When ultraviolet radiation of a certain frequency falls on a potassium target, the photoelectrons released can be stopped completely by a retarding potential of 0.6 V. If the frequency of the radiation is increased by 10%, this stopping potential rises to 0.9 V. The work function of potassium is

To solve the problem, we will use the concepts of photoelectric effect and the equations relating to the kinetic energy of photoelectrons and the work function of the material. ### Step-by-Step Solution: 1. **Understanding the Problem**: We have a potassium target exposed to ultraviolet (UV) radiation of a certain frequency.

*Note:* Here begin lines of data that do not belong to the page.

{"formula": "Sb6SSe4Te4", "sg": "Cm", "case": "sheet, 1 layer", "xc": "rVV10", "cleavage energy [J/m2]": 0.42}
{"formula": "Ti₂CO₂", "sg": "No. 119", "case": "two-dimensional structure, 2L", "xc": "PBE+D3(BJ)", "cleavage energy [J/m2]": 0.57}
{"formula": "ZrTe₂", "sg": "No. 164", "case": "two-dimensional structure, 3L", "xc": "PBE+D3(BJ)", "cleavage energy [J/m2]": 0.61}
{"formula": "Bi₃SbTe₆", "sg": "No. 8", "case": "two-dimensional structure, 1L", "xc": "PBEsol+D3(BJ)", "cleavage energy [J/m2]": 0.81}
{"formula": "HfSSe", "sg": "No. 156", "case": "two-dimensional structure, 2L", "xc": "PBE+D3(BJ)", "cleavage energy [J/m2]": 0.43}
{"formula": "WSSe", "sg": "R3m", "case": "sheet, 1 layer", "xc": "PBE+D3(BJ)", "cleavage energy [J/m2]": 0.59}
{"formula": "Mo₃SSe₄Te", "sg": "No. 8", "case": "two-dimensional structure, 2L", "xc": "PBE+D3(BJ)", "cleavage energy [J/m2]": 0.58}
{"formula": "beta-InSe", "sg": "P63/mmc", "case": "sheet, 2 layers", "xc": "SevenNet-0+D3(BJ) (machine-learned potential)", "cleavage energy [J/m2]": 0.29}
{"formula": "W₂Mo₃S₃Se₇", "sg": "No. 8", "case": "two-dimensional structure, 2L", "xc": "PET-OMAD-S+D3(BJ) (machine-learned potential)", "cleavage energy [J/m2]": 0.90}
{"formula": "molysite (FeCl₃)", "sg": "No. 148", "case": "two-dimensional structure, 3L", "xc": "rVV10", "remark": "not the ground state", "cleavage energy [J/m2]": 0.27}
{"formula": "HfS₂", "sg": "No. 194", "case": "two-dimensional structure, 1L", "xc": "rVV10", "cleavage energy [J/m2]": 0.36}
{"formula": "HfTiSe2Te2", "sg": "P2/m", "case": "sheet, 2 layers", "xc": "PBE+D3(BJ)", "cleavage energy [J/m2]": 0.53}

The stopping potential required to stop the emitted photoelectrons is given as 0.6 V. When the frequency of the radiation is increased by 10%, the stopping potential increases to 0.9 V. We need to find the work function (φ) of potassium. 2. **Using the Photoelectric Equation**: The energy of the incident photons can be expressed using the equation: \[ E = hf \] where \( h \) is Planck's constant and \( f \) is the frequency of the radiation. 3. **Relating Kinetic Energy and Stopping Potential**: The maximum kinetic energy (K.E.) of the emitted photoelectrons can be expressed as: \[ K.E. = eV_s \] where \( e \) is the charge of the electron and \( V_s \) is the stopping potential. For the first case (stopping potential = 0.6 V): \[ K.E. = e \cdot 0.6 \text{ V} \] Thus, we can write: \[ hf = e \cdot 0.6 + φ \quad \text{(1)} \] 4. **Increasing the Frequency by 10%**: When the frequency is increased by 10%, the new frequency \( f' \) is: \[ f' = 1.1f \] The energy of the photons at this new frequency is: \[ E' = hf' = h(1.1f) = 1.1hf \] The new stopping potential is 0.9 V, so: \[ K.E. = e \cdot 0.9 \text{ V} \] This gives us the second equation: \[ 1.1hf = e \cdot 0.9 + φ \quad \text{(2)} \] 5. **Setting Up the Equations**: We now have two equations: - From equation (1): \( hf = e \cdot 0.6 + φ \) - From equation (2): \( 1.1hf = e \cdot 0.9 + φ \) 6. **Substituting Equation (1) into Equation (2)**: We can express \( hf \) from equation (1): \[ hf = e \cdot 0.6 + φ \] Substitute this into equation (2): \[ 1.1(e \cdot 0.6 + φ) = e \cdot 0.9 + φ \] 7. **Expanding and Rearranging**: Expanding the left side: \[ 1.1e \cdot 0.6 + 1.1φ = e \cdot 0.9 + φ \] Rearranging gives: \[ 1.1e \cdot 0.6 - e \cdot 0.9 = φ - 1.1φ \] Simplifying: \[ 0.66e - 0.9e = -0.1φ \] \[ -0.24e = -0.1φ \] Thus: \[ φ = \frac{0.24e}{0.1} = 2.4 \text{ eV} \] 8. **Conclusion**: The work function of potassium is: \[ φ = 2.4 \text{ eV} \]